Process Zip

Case Study: Dashboarding Fortune 500 Diversity Data

Fortune 500 - Diversity Data Dashboard - Process Zip

Problem: Limited & Inaccessible Fortune 500 Diversity Data

Solution: Aggregate & Dashboard Fortune 500 Diversity Data

Outcomes:

  • Helped the client provide a great public service.
  • Increased public awareness of the problem.
  • Improved the reporting mechanism for public transparency of data.

How We Did It

There are 500 companies on the aptly-named Fortune 500 list, yet only a small portion track and publish workplace diversity statistics. Worse yet, they track their data in different ways. One stat might be labeled the same, but if you read the fine print, it might be tracked differently across companies. Women % in tech might actually be self-identified women who work in anything that uses a computer.

Inconsistency between stats is just the beginning. Although many are better than others with tracking and sharing data, companies are still in the dark ages of .pdf diversity reports shared at yearly intervals. Only some publish their stats on corporate responsibility webpages, but none actually allow easy data exports.

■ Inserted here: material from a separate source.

Relaxed point defects in YZnAsO (P4/nmm)

Each is one defect in a periodic cell, named by the atoms that it adds and removes. Nearby atoms may have rearranged, and its site needn't be the most stable one. Unless it was free, the lattice is the bulk crystal's, which may come from another functional.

In short, analyzing the state of diversity in business today is a nightmare, even for publicly traded companies.

Working with DJ Krebasch and DEI Score, we aggregated and published a public dashboard with all available Fortune 500 companies’ diversity data. The data came from hundreds of publicly available diversity reports (.pdf and online portals) from Fortune 500 companies, and together Process Zip made never-before-seen dashboards for people to compare Fortune 500 companies on their various diversity stats.

The insights are numerous.

  • Not many Fortune 500 companies publish their diversity data
  • Hispanic and Black people are 3–4X under-represented in tech and other roles.
  • Women are still vastly underrepresented in board positions and tech.
  • Disability and LGBTQI+ tracking are rarely published in reports.

Across the board, Fortune 500 companies still have ways to go towards achieving equal representation (compared to their US average population) for many minorities and women. When data is publicly available and comparable across industries are regions, public knowledge and pressure can help incentivize companies to continue to improve in these statistics.

But this is just for Fortune 500 companies. Where the real magic of DEI comes in is for other, smaller, companies that have a desire to improve their companies’ diversity.

The Future of Diversity Tracking

DEI wants companies to commit to diversity by publishing their diversity statistics in a publicly shared database. When companies can see how they compare with similar companies in their region/state, they can begin to benchmark their performance for hiring diverse talent.